• _Task goal_: From the transcript about intermodal pricing and container deliveries, list each month named in the delivery schedule together with the approximate number given for it.
-------- Extract to read --------
Analyst · Michael Weinz with JPMorgan

Okay. And then could you provide any kind of color as to how -- whether or not there are any shifts in rail behavior on intermodal pricing in the quarter and what your thoughts are on the future for that?

David Yeager

Analyst · Michael Weinz with JPMorgan

Well, I think if you listened to the Union Pacific earlier today, they're very focused on price. I mean, if you just look at their results, their volume was up 0.5%; revenue, up 7%; and operating income, up 24%. The railroads are going to continue to invest aggressively into their networks. And in order to do that, they're going to need a reasonable return on their investment. So they and we will continue to be very price-focused.

Michael Weinz

Analyst · Michael Weinz with JPMorgan

Right, okay. And then just a couple of real quick questions, and then I'll hand it off to someone else. What was your local west traffic up this quarter?

Terri Pizzuto

Analyst · Michael Weinz with JPMorgan

That was up 8%.

Michael Weinz

Analyst · Michael Weinz with JPMorgan

8%, okay. And then do you have the change in length of haul in overall intermodal?

Terri Pizzuto

Analyst · Michael Weinz with JPMorgan

It was about flat.

Michael Weinz

Analyst · Michael Weinz with JPMorgan

About flat, okay. And then last one. What was your percent of stray [ph] in-house?

Terri Pizzuto

Analyst · Michael Weinz with JPMorgan

64%.

Operator

Operator

Our next question comes from the line of John Barnes with RBC.

John Barnes

Analyst · John Barnes with RBC

Just real quick on your commentary around container deliveries in the back half of the year. Could you just talk a little bit about how you balance, what you do to come in, what you might be able to retire and your comments around maybe weaker-than-expected volumes in the back half of the year?

Terri Pizzuto

Analyst · John Barnes with RBC

Sure, I can tell you the delivery schedule is about 550 in July, about 350 in August, about 800 in September and about 400 in October. And as Dave mentioned in his prepared remarks, we've already got 300 of the 550 that we're going to get in July. We've got a good chunk of those. And in terms of -- Dave mentioned we're going to have 24,000 containers during peak in our fleet. And then after peak, we'll probably retire 1,000 containers and we'll be down to 23,000 by the end of the year.

John Barnes

Analyst · John Barnes with RBC

Okay, retire 1,000. But if you were to see some volume weakness, how quickly could you accelerate those retirements, if need be? I guess, what I'm asking is, if you have those boxes laying around and other people have boxes laying around, volumes come in a little bit weaker. There's no real peak. Having the extra boxes around, does it run the risk of kind of screwing up the pricing environment? And if so, can you adjust the fleet size quickly to prevent that?

Mark Yeager

Analyst · John Barnes with RBC

Yes. No, we can -- John, this is Mark. We can definitely retire out those boxes earlier, if need be. We, obviously, can adjust the mix that we use between rail and fleet boxes, something we're not hoping to do and something we don't think we're going to have to do, right? We've enjoyed, throughout this quarter, excellent utilization rates, 13.2 days. I think was the number.

Terri Pizzuto

Analyst · John Barnes with RBC

Right.

Mark Yeager

Analyst · John Barnes with RBC

And that's a very solid utilization rate, and I think we can continue to experience that kind of utilization, even as the additional new boxes come on.

John Barnes

Analyst · John Barnes with RBC

So you think there's enough of a peak to absorb what you've got coming in?
-------- Study material --------
DFT results

r²SCAN gives a ZnSrPF(101) slab (P4/nmm) (Sr termination above ZnF) a calculated E_gap at the surface of 1.19 eV.
r²SCAN predicts that a MnSi2(001) slab (P4/mmm) (Si termination above Mn) has a directionally averaged tensile surface stress of 1.5 N/m.
HSE06 predicts that an AlSiCN(11-20) slab (P3m1) (AlSiCN termination above AlSiCN, from the bulk band edges) has an electron affinity (EA) of 1.76 eV.
r²SCAN with HSE06 band edges predicts that interstitial S in CdMg2S3 (Fdd2) has a ZPL of the conduction-band-to-defect transition (initial charge state +1) of 2.92 eV, a relaxation energy E_rel (electron capture, initial charge +1) of 0.48 eV, a mean phonon energy ħω for electron capture at q = +1 of 39 meV, a lower-bound Huang-Rhys factor for capture of an electron by the defect with charge +1 of 12.3, a classical barrier for nonradiative electron capture in the +1 charge state of 3.15 eV and a vertical emission energy for radiative electron capture by the +1 state of 2.45 eV.
r²SCAN gives a CrB-type NbB(001) slab (NbB termination above NbB) an E_vac − E_F of 3.41 eV. Experiment gives NbB (Cmcm) a work function of 3.61 eV (298 K).
r²SCAN predicts that a Cu2SiS3(100) slab (Cmc21) (CuS termination above SiS) has a displacement of surface copper atoms away from the middle of the slab of -0.57 Å and a displacement of surface sulfur atoms away from the middle of the slab of 0.07 Å.
r²SCAN gives a TiGaLaO5(11-2) slab (C2/c) (O termination above O and O, from the bulk band edges) an electron affinity (EA) of 3.19 eV.
HSE06 predicts that Mg on the Al site complexed with Be on the Al site in wurtzite AlN (P63mc) has an ε(+/0) − E_v of 0.06 eV, an E_c − ε(+/0) of 5.54 eV, an ε(0/-) − E_v of 0.76 eV, an E_c − ε(0/-) of 4.84 eV, an ε(-/2-) − E_v of 1.65 eV and an E_c − ε(-/2-) of 3.95 eV.
HSE06 gives an AlGaCu2Se2S2(110) slab (C2) (Cu termination above S, Cu, Se and Al, from the bulk band edges) an electron affinity (EA) of 3.66 eV.
r²SCAN gives a Mn2K3O8(10-11) slab (R-3m) (K termination above K and O and, on the other side, K termination above O) a mean surface energy γ of 0.29 J/m^2 and a mean direction-averaged surface stress (tensile positive) of 0.1 N/m.
r²SCAN+rVV10 with HSE06 band edges gives F on the Te site in Nb2SiTe4 (P21/c) (on the 4e position, fractional coordinates 0.38, 0.52, 0.62) an ε(0/-) − E_v of 0.27 eV and an E_c − ε(0/-) of 0.10 eV.
r²SCAN+rVV10 gives a B1 PbTe(210) slab (half a plane of PbTe termination above PbTe) a directionally averaged tensile surface stress of 0.3 N/m.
Computed values

InTlNSb in P3m1
functional: PET-OMat-S (machine-learned potential)
E_form: 0.2 eV per atom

Computed values

Within MACE-MPA-0 (machine-learned potential), monoclinic CoNa₂NiO₄ in No. 12 (+5.4% shear, axes [100] and [010]) is found to have an E_strained − E_unstrained of 4.975 meV/atom and a shear stress τ of 2.857 GPa.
--------
• _Result of the exercise_:
- July: about 550
- August: about 350
- September: about 800
- October: about 400